The film's abiding mood is one of creepy uneasiness, and this is reinforced at every turn by Hitchcock's system of visual imagery. There is, of course, the Old Dark House, but far less obvious techniques are also at work. As Arbogast mounts the stairs, the camera retreats disconcertingly before him. The tines of the rakes in Sam's store are raised like bony, clutching fingers behind Lila's head. Marion's unblinking eyeball is compositionally echoed by the circular plughole, the water draining out as her life force ebbs away.

In the long dialogue scene between Norman and Marion ("We all go a little mad sometimes"), the rhythm of the cutting is exquisite. Sometimes we see the speaker, sometimes the listener, as the rapidity of the cuts forms a counterpoint to the text, and emphasises the discomfort of the characters (Marion wary but self-possessed, Norman outwardly affable but painfully shy).

The cinematic axiom, "Show it, don't tell it", is beautifully illustrated in the scene in Marion's bedroom. The camera closes in on the bundles of banknotes lying on the bed, then pans to the packed suitcase, telling us without the need for words that she has decided to take the money and run.
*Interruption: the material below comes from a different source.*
the charges that came out stable, except those whose energy is only an estimate. Each functional relaxes from the last one's structure, and stops once it's predicted to gain under 8 meV more, so distances may be a few hundredths of an Å off its own minimum, or still the last one's. One k-point can split bonds that should be equal, by as much as 6% for a soft centre in a narrow gap, and so a splitting of that size doesn't show a real distortion. A guest's move off its site may be false too. Of 364 states in cubic crystals that ended on their sites in r²SCAN in two other supercells, one with four k-points, 33 lie over 0.1 Å off in a cell like this one, and three by 0.3 to 0.9 Å. Orbitals are Kohn–Sham ones at the supercell's one k-point, which misses the band edges, and count from that functional's own valence-band top with no correction for the cell's charge, so they aren't transition levels. The nearest atoms needn't all be bonded.", "host_band_edges_on_r²SCAN's_structure_with_the_mean_potentials_aligned": {"r²SCAN": {"valence_band_top_eV": 0.0, "conduction_band_bottom_eV": 0.79}, "HSE06": {"valence_band_top_eV": -0.82, "conduction_band_bottom_eV": 1.21}}, "host_static_permittivity_in_r²SCAN_principal_values": [9.2, 9.2, 9.2], "r²SCAN": {"moments_and_shares": "within VASP's atomic spheres", "nearest_atoms_of_the_replaced_atom_Å": {"O": [1.84, 1.84]}, "by_charge": {"+1": {"no_atom_moved_in_this_functional": true, "nearest_atoms_Å": {"O": [1.89, 1.89]}, "guest_off_its_site_Å": 0.47, "largest_move_of_a_host_atom_Å": 0.09, "the_cell's_moment_μB": 0, "highest_filled_orbital": {"eV": -0.18, "percent_on_the_guest": 0}, "lowest_empty_orbital": {"eV": 0.74, "percent_on_the_guest": 10}}, "0": {"no_atom_moved_in_this_functional": true, "nearest_atoms_Å": {"O": [1.95, 1.95]}, "guest_off_its_site_Å": 0.66, "largest_move_of_a_host_atom_Å": 0.18, "the_cell's_moment_μB": 1, "moment_on_the_guest_μB": 0.1, "highest_filled_orbital": {"eV": 0.66, "percent_on_the_guest": 12}, "lowest_empty_orbital": {"eV": 0.92, "percent_on_the_guest": 8}}, "-1": {"is_settled": false, "no_atom_moved_in_this_functional": true, "nearest_atoms_Å": {"O": [1.98, 2.0]}, "guest_off_its_site_Å": 0.72, "largest_move_of_a_host_atom_Å": 0.24, "the_cell's_moment_μB": 0, "highest_filled_orbital": {"eV": 0.86, "percent_on_the_guest": 9}, "lowest_empty_orbital": {"eV": 1.44, "percent_on_the_guest": 6}}}}, "HSE06": {"moments_and_shares": "Hirshfeld's and Voronoi's, in our DFT code", "nearest_atoms_of_the_replaced_atom_Å": {"O": [1.84, 1.84]}, "by_charge": {"+1": {"nearest_atoms_Å": {"O": [1.85, 1.85]}, "guest_off_its_site_Å": 0.2, "largest_move_of_a_host_atom_Å": 0.06, "the_cell's_moment_μB": 0, "highest_filled_orbital": {"eV": -0.19, "percent_on_the_guest": 0}, "lowest_empty_orbital": {"eV": 1.97, "percent_on_the_guest": 14}}, "0": {"nearest_atoms_Å": {"O": [1.95, 1.95]}, "guest_off_its_site_Å": 0.62, "largest_move_of_a_host_atom_Å": 0.2, "the_cell's_moment_μB": 1, "moment_on_the_guest_μB": 0.18, "highest_filled_orbital": {"eV": 1.11, "percent_on_the_guest": 20}, "lowest_empty_orbital": {"eV": 2.16, "percent_on_the_guest": 13}}, "-1": {"nearest_atoms_Å": {"O": [2.02, 2.03], "Cu": [2.52]}, "guest_off_its_site_Å": 0.62, "largest_move_of_a_host_atom_Å": 0.31, "the_cell's_moment_μB": 0, "highest_filled_orbital": {"eV": 1.46, "percent_on_the_guest": 18}, "lowest_empty_orbital": {"eV": 2.63, "percent_on_the_guest": 3}}}}, "DD-RSH-CAM": {"moments_and_shares": "Hirshfeld's and Voronoi's, in our DFT code", "nearest_atoms_of_the_replaced_atom_Å": {"O": [1.84, 1.84]}, "by_charge": {"+1": {"is_settled": false, "nearest_atoms_Å": {"O": [1.85, 1.85]}, "guest_off_its_site_Å": 0.15, "largest_move_of_a_host_atom_Å": 0.06, "the_cell's_moment_μB": 0, "highest_filled_orbital": {"eV": -0.14, "percent_on_the_guest": 0}, "lowest_empty_orbital": {"eV": 2.36, "percent_on_the_guest": 13}}, "0": {"is_settled": false, "nearest_atoms_Å": {"O": [1.95, 1.95]}, "guest_off_its_site_Å": 0.55, "largest_move_of_a_host_atom_Å": 0.18, "the_cell's_moment_μB": 1, "moment_on_the_guest_μB": 0.11, "highest_filled_orbital": {"eV": 1.38, "percent_on_the_guest": 22}, "lowest_empty_orbital": {"eV": 3.14, "percent_on_the_guest": 9}}}}}, "structure": {"host": {"relaxed_in": "r²SCAN", "relaxed_by": "our DFT code", "origin_choice": 2, "cell": {"a": 4.247}, "sites": [["Cu", "4b", 0, 0, 0], ["O", "2a", 0.25, 0.25, 0.25]], "starting_structure": "a measured one from the Crystallography Open Database"}, "defect_in_r²SCAN": {"supercell_vectors_Å": [[0.0, -4.247, -8.493], [-8.493, 0.0, 4.247], [-4.247, 8.493, 0.0]], "the_16_nearest_atoms_from_the_guest_by_charge_Å": {"+1": [["O", 1.43, 0.75, 0.97], ["O", -0.68, -1.37, -1.11], ["Cu", -1.79, 1.84, -0.06], ["Cu", -1.78, -0.26, 2.01], ["Cu", 0.44, 1.85, 2.08], ["Cu", 0.33, 1.84, -2.14], ["Cu", -1.77, -0.35, -2.22], ["Cu", -1.78, -2.45, -0.1], ["Cu", 2.5, 1.85, -0.06], ["O", -2.88, 0.78, 0.98], ["O", -0.72, 2.92, -1.08], ["Cu", 0.36, -2.42, 2.05], ["Cu", 2.49, -0.32, 2.04], ["Cu", 0.39, -2.42, -2.19], ["Cu", 2.49, -0.28, -2.2], ["O", -0.71, -1.32, 3.06]], "0": [["O", -0.41, -1.53, -1.13], ["O", 1.64, 0.53, 0.91], ["Cu",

Then something puzzling happens. The film seems to lose all belief in its own precepts, and the rich visual symbolism is abruptly abandoned. Lila opines, "I'll feel better when all this is explained," but she is wrong. The explanation is a huge let-down. We get Dr. Simon, a psychiatrist, lecturing us at tedious length about Norman's condition. "Show it, don't tell it" flies out of the window. Maybe Stefano, the scriptwriter, realised that the running time was already over two hours and the thing needed its loose ends tied up rapidly. Perhaps the flat, prosaic ending is the price Hitch has to pay for the slow painstaking build-up in the early reels (it is almost half an hour before Norman makes it onto the screen). Whatever the reason, I for one found the closing section very disappointing.

2000-12-30
Hitchcock and Herrmann
Robert Bloch wrote the original work, Joseph Stefano adapted it into a tight screenplay but it was Alfred Hitchcock with the extraordinary complicity of Bernard Herrmann who transformed this lurid tale into a classic, horror masterpiece. The score propels us into the moment before the moment arrives provoking the sort of anticipation that verges on the unbearable. The fact that the key scenes have become iconic film moments: copied, imitated, emulated and parodied, have not diminished its impact, not really. The anticipation, underlined by Herrmann's strings, creates a sort of craving for the moment to arrive. That doesn't happen very often. No amount of planning can produce it or re-produce it - otherwise how do you explain the Gus Van Sant version - so, the only possible explanation is an accident, a miraculous film accident and those do happen. Everything falls into place so perfectly that even the things that one may argue are below the smart standard of the film, are needed, the film without every frame is not quite the film. Try to turn away after the climax during Simon Oakland's long explanation. You can't. I couldn't. Partly because you know you'll soon be confronting those eyes, that fly, the car...
2007-11-23
Hitchcock's best by a mile
Hitchcock is one of those rare cases where the status of his most popular films is justified to some extent. What, you think one of his numerous identical, disposable "on the run" thriller type movies is better than Psycho or Vertigo? OK.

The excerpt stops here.